The Inland Revenue Board of Malaysia has issued a Guidelines on the Stamping of Share Transfer Instruments for Shares that are not quoted on the Kuala Lumpur Stock Exchange on 23 June 2020 to replace/cancel the guidelines issued on 6 November 2019.

The basis of valuation of the shares has been updated, including the removal of the par value to be in line with the provisions in the Companies Act 2016 and the Price Earning Ratio (PER), as the Price Earning Multiple value which was used for computing the PER is no longer valid.

The shares can now be valued based on one of the two following methods:
  1. Net tangible assets (NTA) (Total Assets – Intangible Assets – Total Liabilities)
  2. Consideration (Market Value)

Table below shows the methods applicable in different categories of companies:

Category of Companies

Value of Shares subject to Stamp Duty

Transfer of shares that requires the approval of Securities Commission

Price/value as approved by the Securities Commission

Profit-making or loss-making companies

The highest of NTA and consideration

Newly incorporated companies

Consideration

Inactive companies:

·  Dormant companies

·  Zero-revenue companies

·  Threshold-qualified companies

Consideration


Form of Transfer of Securities is required to be submitted to the stamp office (Inland Revenue Board) for adjudication of stamp duty within 30 days of the date of execution if executed in Malaysia or 30 days after it was received in Malaysia if executed outside Malaysia.

The latest audited accounts of the company of not less than 18 months must be submitted together with the Form of Transfer of Securities during the application for adjudication. However, companies that meet the qualifying criteria for audit exemption pursuant to the Practice Directive 3/2017 issued by the Companies Commission of Malaysia are exempted from this requirement. The categories of companies that would qualify for the audit exemption are:
  1. Dormant companies;
  2. Zero-revenue companies; and
  3. Threshold-qualified companies

Illutration:

ABC Sdn Bhd (the Company) is a private company registered in Malaysia with a capital of RM100,000, divided into 100,000 ordinary shares. The Company has NTA of RM1,000,000 and profit as at the end of last year. The Company is not an inactive company.
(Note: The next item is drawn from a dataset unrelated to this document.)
0.6667, 0.1667, 0.1709], ["Ga", 0.8333, 0.5, 0.1709], ["Ga", 0.0, 0.8333, 0.1709], ["Ga", 1.0, 0.3333, 0.1709], ["N", 0.0, 0.5, 0.1849], ["N", 0.1667, 0.8333, 0.1849], ["N", 0.0, 0.0, 0.1849], ["N", 0.1667, 0.3333, 0.1849], ["N", 0.3333, 0.6667, 0.1849], ["N", 0.3333, 0.1667, 0.1849], ["N", 0.5, 0.5, 0.1849], ["N", 0.6667, 0.8333, 0.1849], ["N", 0.5, 0.0, 0.1849], ["N", 0.6667, 0.3333, 0.1849], ["N", 0.8333, 0.6667, 0.1849], ["N", 0.8333, 0.1667, 0.1849], ["Ga", 0.0, 0.5, 0.2278], ["Ga", 0.1667, 0.8333, 0.2278], ["Ga", 0.0, 0.0, 0.2278], ["Ga", 0.1667, 0.3333, 0.2278], ["Ga", 0.3333, 0.6667, 0.2278], ["Ga", 0.3333, 0.1667, 0.2278], ["Ga", 0.5, 0.5, 0.2278], ["Ga", 0.6667, 0.8333, 0.2278], ["Ga", 0.5, 0.0, 0.2278], ["Ga", 0.6667, 0.3333, 0.2278], ["Ga", 0.8333, 0.6667, 0.2278], ["Ga", 0.8333, 0.1667, 0.2278], ["N", 0.1667, 0.6667, 0.2419], ["N", 0.3333, 1.0, 0.2419], ["N", 0.1667, 0.1667, 0.2419], ["N", 0.3333, 0.5, 0.2419], ["N", 0.5, 0.8333, 0.2419], ["N", 0.5, 0.3333, 0.2419], ["N", 0.6667, 0.6667, 0.2419], ["N", 0.8333, 1.0, 0.2419], ["N", 0.6667, 0.1667, 0.2419], ["N", 0.8333, 0.5, 0.2419], ["N", 0.0, 0.8333, 0.2419], ["N", 1.0, 0.3333, 0.2419], ["H", 0.3333, 1.0, 0.2642], ["H", 0.1667, 0.1667, 0.2642], ["H", 0.3333, 0.5, 0.2642], ["H", 0.5, 0.8333, 0.2642], ["H", 0.6667, 0.6667, 0.2642], ["H", 0.6667, 0.1667, 0.2642], ["H", 0.8333, 0.5, 0.2642], ["H", 0.0, 0.8333, 0.2642], ["H", 1.0, 0.3333, 0.2642], ["N", 0.1363, 0.37, 0.7583], ["Ti", 0.4615, 0.6264, 0.6759], ["O", 0.1229, 0.2135, 0.8633], ["O", 0.8146, 0.4326, 0.7116], ["O", 0.9156, 0.0532, 0.9046], ["N", 0.8616, 0.5645, 0.8135], ["N", 0.0216, 0.3267, 0.9035], ["Al", 0.9439, 0.8674, 0.756], ["N", 0.2892, 0.0256, 0.6974], ["Al", 0.2312, 0.1712, 0.8853], ["O", 0.1294, 0.9701, 0.752], ["O", 0.9432, 0.9465, 0.9606], ["O", 0.3622, 0.6206, 0.7606], ["O", 0.3529, 0.1992, 0.6528], ["N", 0.2003, 0.3679, 0.9544], ["Ti", 0.3584, 0.8172, 0.8865], ["O", 0.2901, 0.602, 0.6551], ["O", 0.4523, 0.7012, 0.8152], ["N", 0.161, 0.1176, 0.9235], ["O", 0.6395, 0.8497, 0.7578], ["Al", 0.7085, 0.3685, 0.8926], ["N", 0.1201, 0.8575, 0.8069], ["O", 0.6626, 0.2077, 0.9057], ["Al", 0.9713, 0.149, 0.6724], ["O", 0.1082, 0.5494, 0.7123], ["O", 0.6595, 0.4291, 0.7588], ["Al", 0.5088, 0.8408, 0.9466], ["N", 0.8517, 0.1539, 0.9555], ["O", 0.0052, 0.5682, 0.9589], ["O", 0.1697, 0.6562, 0.9061], ["O", 0.374, 0.7934, 0.7016], ["O", 0.4922, 0.2505, 0.8007], ["N", 0.6653, 0.1693, 0.7587], ["Ti", 0.7887, 0.9394, 0.933], ["O", 0.008, 0.4862, 0.8557], ["Al", 0.6443, 0.0131, 0.845], ["O", 0.2979, 0.4981, 0.705], ["Al", 0.2068, 0.1131, 0.677], ["Al", 0.349, 0.5544, 0.9442], ["N", 0.4855, 0.5112, 0.9548], ["Al", 0.3335, 0.7659, 0.8176], ["O", 0.4966, 0.515, 0.6547], ["O", 0.5955, 0.8113, 0.6569], ["Ti", 0.0276, 0.2257, 0.934], ["Al", 0.7012, 0.0338, 0.748], ["Al", 0.6729, 0.3084, 0.7351], ["O", 0.9138, 0.6923, 0.7547], ["Ti", 0.4971, 0.1889, 0.674], ["Al", 0.2319, 0.897, 0.7732], ["O", 0.4348, 0.7019, 0.9157], ["Al", 0.0331, 0.4896, 0.8936], ["N", 0.376, 0.3249, 0.9015], ["Al", 0.4939, 0.2138, 0.8389], ["N", 0.979, 0.4763, 0.6579], ["Al", 0.9609, 0.183, 0.877], ["N", 0.1852, 0.8776, 0.9575], ["Al", 0.8885, 0.7821, 0.8861], ["O", 0.529, 0.2447, 0.7111], ["Ti", 0.1161, 0.4398, 0.6796], ["N", 0.0275, 0.0026, 0.6616], ["Al", 0.2455, 0.4937, 0.7867], ["O", 0.0077, 0.2789, 0.7005], ["O", 0.6575, 0.4818, 0.9126], ["N", 0.8431, 0.8311, 0.7927], ["O", 0.3494, 0.6933, 0.9641], ["O", 0.8716, 0.107, 0.7649], ["O", 0.6458, 0.818, 0.9631], ["Al", 0.6446, 0.9836, 0.6724], ["O", 0.1844, 0.5962, 0.8066], ["Al", 0.5304, 0.4494, 0.8839], ["Al", 0.8197, 0.5401, 0.7751], ["O", 0.3567, 0.9524, 0.9077], ["O", 0.6639, 0.3433, 0.6562], ["O", 0.2752, 0.8245, 0.8501], ["Al", 0.4519, 0.5528, 0.8295], ["Ti", 0.2889, 0.6573, 0.7292], ["O", 0.9336, 0.4763, 0.7628], ["Al", 0.0037, 0.819, 0.6703], ["O", 0.7885, 0.6135, 0.9606], ["N", 0.9429, 0.306, 0.8042], ["Ti", 0.9408, 0.7783, 0.8209], ["N", 0.6161, 0.3757, 0.8588], ["Al", 0.8285, 0.4871, 0.945], ["O", 0.9828, 0.6991, 0.6982], ["Al", 0.5177, 0.1016, 0.7872], ["Ti", 0.9906, 0.4888, 0.8179], ["Ti", 0.0103, 0.6247, 0.7312], ["O", 0.1679, 0.8324, 0.6553], ["O", 0.3803, 0.0642, 0.7598], ["O", 0.3834, 0.1722, 0.9601], ["Ti", 0.3277, 0.2875, 0.9389], ["O", 0.8799, 0.4835, 0.9076], ["Ti", 0.2924, 0.1142, 0.7331], ["Al", 0.66, 0.6134, 0.9368], ["O", 0.1236, 0.2969, 0.6538], ["Al", 0.5694, 0.739, 0.8871], ["O", 0.0547, 0.1175, 0.809], ["O", 0.6814, 0.9754, 0.7104], ["O", 0.5699, 0.667, 0.708], ["Al", 0.2523, 0.3561, 0.731], ["N", 0.3009, 0.1323, 0.8487], ["O", 0.1871, 0.7467, 0.7482], ["O", 0.8002, 0.6842, 0.8548], ["Al", 0.6838, 0.1437, 0.9393], ["O", 0.867, 0.8787, 0.7241], ["N", 0.5856, 0.5527, 0.8044], ["Al", 0.0734, 0.9421, 0.9389], ["O", 0.6472, 0.9652, 0.9214], ["N", 0.8075, 0.1092, 0.6562], ["O", 0.2919, 0.4022, 0.8152], ["Al", 0.2035, 0.2219, 0.8294], ["Al", 0.365, 0.0118, 0.9449], ["O", 0.2121, 0.2087, 0.7085], ["O", 0.6926, 0.9505, 0.8124], ["O", 0.7196, 0.3218, 0.9605], ["Al", 0.6936, 0.8236, 0.7216], ["Al", 0.3197, 0.8926, 0.6799], ["O", 0.0324, 0.885, 0.8598], ["Ti", 0.8916, 0.111, 0.8075], ["O", 0.8312, 0.1203, 0.8502], ["N", 0.5138, 0.0047, 0.9602], ["N", 0.7325, 0.7665, 0.9091], ["Ti", 0.6535, 0.7808, 0.794], ["O", 0.8555, 0.6705, 0.6533], ["O", 0.5668, 0.1055, 0.8288], ["N", 0.5068, 0.5794, 0.8665], ["O", 0.3861, 0.9052, 0.793], ["Al", 0.6986, 0.531, 0.8338], ["Al", 0.1981, 0.9366, 0.8428], ["Ti", 0.8439, 0.5027, 0.6742], ["O", 0.9999, 0.787, 0.9157], ["N", 0.495, 0.0171, 0.6605], ["Al", 0.1016, 0.717, 0.9343], ["Al", 0.5078, 0.3931, 0.7792], ["O", 0.3693, 0.3231, 0.7528], ["Ti", 0.9523, 0.3087, 0.7624], ["N", 0.5289, 0.8668, 0.8688]]}, "definitions": "The barrier for holes is the channel's valence edge less the insulator's, and that for electrons is the insulator's conduction edge less the channel's. By our own rule, the glass's valence edge passes over one filled level for every 20 anions, which in oxides usually puts it 0.2 to 0.7 eV under the highest, and with nitrogen can put it further. Its conduction edge passes over up to as many empty levels that are spread over fewer than ten atoms.", "run_times": ["r²SCAN and HSE06 on the channel's crystal (4 atoms): 11 s on 16 vCPUs (Intel Xeon).", "melt, quench and vibrations of the glass with PET-MAD, 6 runs (122 atoms): 1,726 to 3,180 s each on 4 vCPUs (AMD EPYC).", "r²SCAN relaxation of the glass in the DFT code, 6 runs (122 atoms): 132 to 579 s each on 16 vCPUs (AMD EPYC, Intel Xeon).", "levels of the glass in the DFT code, once with HSE06 and twice with dielectric-dependent PBE0, 6 runs (122 atoms): 209 to 655 s each on 16 vCPUs (AMD EPYC, Intel Xeon).", "melt and quench of the insulator on the channel with PET-MAD, 10 runs (305 atoms): 1,195 to 13,867 s each on 16 vCPUs (AMD EPYC, Intel Xeon).", "r²SCAN relaxation of the stack in the DFT code, 10 runs (395 atoms): 395 to 746 s each on 16 vCPUs (AMD EPYC, Intel Xeon)."]}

Mr. A, who holds 50,000 shares, representing 50% of equity holding in ABC Sdn Bhd, intends to transfer all his shareholdings in the Company to Mr. B for RM50,000. The amount of total stamp duty payable is calculated as follows.
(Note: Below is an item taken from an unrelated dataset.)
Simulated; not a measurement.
{"formula": "Zr2MnRh", "space_group": "P4/mmm", "property": "relaxed structure and formation energy", "method": {"name": "r²SCAN", "program": "dft", "known_error": "On magnetic metals in our tests, it missed measured formation enthalpies by 0.08 eV per atom and volumes by 2% on average. Its competing phases and elements may have used any of our builds. Put on one zero, their energies agreed within 0.13 meV per atom in nine of ten, but about one magnetic run in fifty ended in another state."}, "notes": ["A learned potential took the relaxation's first steps, and DFT finished it. No distortion of lower symmetry was looked for, except any that an order of spins or orbitals brings, so the crystal may be unstable against one.", "The hull is built from a list of measured and predicted phases of these elements, in the same method. Most of those were relaxed by a learned potential and then loosely by DFT, which in a few left the potential's cell as it was.", "In our tests the cohesive energies of 22 transition metals missed by 0.4 eV per atom on average, and a compound carries its elements' errors in proportion.", "The states at the Fermi level are averaged over about 0.1 eV.", "The formation energy is relative to ω-Zr (lower in r²SCAN than its usual form), antiferromagnetic δ-Mn (lower in r²SCAN than its usual form) and fcc Rh.", "r²SCAN can give a metal moments that are too large, or that the real one lacks, and can choose the wrong order."], "values": {"formation_energy_eV_per_atom": -0.442, "energy_above_hull_meV_per_atom": 61, "cohesive_energy_eV_per_atom": 5.45, "band_gap_eV": 0.0, "states_at_fermi_level_per_eV_per_atom": 0.75, "unenhanced_sommerfeld_coefficient_mJ_per_K2_per_mol_of_atoms": 1.78, "density_g_per_cm3": 7.88, "volume_Å3_per_atom": 17.93, "magnetic_order": "ferromagnetic", "kind_of_order_is_decided_in_this_method": true, "net_moment_μB_per_formula_unit": 1.89, "dimensions_of_bonding": 3, "is_polar": false, "nearest_neighbours_Å": {"Zr–Rh": 2.84, "Zr–Mn": 2.87}, "neighbours": {"Zr": "4 Rh at 2.84 Å, 4 Mn at 2.87 Å and 6 Zr (4 at 3.25, 1 at 3.34 and 1 at 3.45 Å)", "Mn": "8 Zr at 2.87 Å and 4 Mn at 3.25 Å", "Rh": "8 Zr at 2.84 Å and 4 Rh at 3.25 Å"}, "shortest_distances_of_other_pairs_Å": {"Mn–Rh": 3.39}, "lowest_mixture_of_other_formulas": [{"formula": "ZrMn2", "space_group": "P6_3/mmc", "share_of_atoms": 0.375, "formation_energy_eV_per_atom": -0.171, "structure_is_from": "the Materials Project"}, {"formula": "Zr2Rh", "space_group": "I4/mmm", "share_of_atoms": 0.375, "formation_energy_eV_per_atom": -0.591, "structure_is_by_analogy": true}, {"formula": "ZrRh", "space_group": "Pnma", "share_of_atoms": 0.25, "formation_energy_eV_per_atom": -0.871, "structure_is_from": "the Materials Project"}], "energy_above_that_mixture_meV_per_atom": 61}, "structure": {"cell": {"a": 3.252, "c": 6.781}, "sites": [["Zr", "2g", 0, 0, 0.2541], ["Mn", "1c", 0.5, 0.5, 0], ["Rh", "1d", 0.5, 0.5, 0.5]], "relaxed_in": "r²SCAN", "before_relaxation": {"source": "a calculated one from the Alexandria database", "space_group": "P4/mmm", "cell": {"a": 3.242, "c": 6.48}, "sites": [["Zr", "2g", 0, 0, 0.2394], ["Mn", "1c", 0.5, 0.5, 0], ["Rh", "1d", 0.5, 0.5, 0.5]]}}, "notes_on_the_results": {"notes": ["The Zr₂Rh in the mixture lies 7 meV per atom below a measured form, which is in space group I4/mcm (COD 1524522).", "Another structure of this formula, one built by analogy with a form of Hf₂MnRh, in space group Fm-3m, lies 71 meV per atom above the crystal."]}, "run_times": {"relaxation_and_ground_state": ["The learned potential PET-OMat, first guess at the structure, which DFT may not use (4 atoms): 10 s on 4 vCPUs (AMD EPYC).", "r²SCAN single point, 2 runs (4 atoms, spin-polarised): 7 s (128 k-points) and 12 s (432 k-points, light settings) on 4 vCPUs (AMD EPYC).", "r²SCAN relaxation, 2 runs (4 atoms, 512 k-points, spin-polarised): 19 s (5 steps) and 22 s (7 steps) on 4 vCPUs (AMD EPYC).", "r²SCAN relaxation, 7 runs (spin-polarised): from 11 s (8 atoms, 256 k-points, 5 steps) to 78 s (16 atoms, 800 k-points, 4 steps) on 16 vCPUs (AMD EPYC), summing to 3.1 min.", "r²SCAN single point, 10 runs (spin-polarised): from 8 s (4 atoms, 432 k-points, light settings) to 30 s (16 atoms, 128 k-points, light settings) on 4 vCPUs (AMD EPYC), summing to 2.4 min.", "r²SCAN single point, 3 runs (spin-polarised): from 15 s (16 atoms, 108 k-points, light settings) to 47 s (16 atoms, 800 k-points) on 16 vCPUs (AMD EPYC), summing to 83 s.", "r²SCAN single point with band energies (4 atoms, 3,200 k-points, bands at 269 k-points, spin-polarised): 13 s on 16 vCPUs (AMD EPYC).", "Together these used 90 vCPU-minutes."]}}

The calculation of the share’s value will be as follows:

1. Based on NTA
= NTA / Number of Issued Share x Number of Share Transferred
= RM1,000,000 / 100,000 x 50,000
= RM500,000 (higher)

2. Based on total consideration
= RM50,000

As the share’s value based on NTA is higher than that based on total consideration, the total stamp duty payable shall be as follows:

Stamp duty payable
= RM500,000 x 0.3%
= RM1,500

Kaizen, together with its associate firms in Malaysia, can help the clients to perform these compliances formalities so as to maintain the Malaysia company in good standing. Please call and talk to our professionals in Kaizen for further clarification.

Disclaimer

All information in this article is only for the purpose of information sharing, instead of professional suggestion. Kaizen will not assume any responsibility for loss or damage.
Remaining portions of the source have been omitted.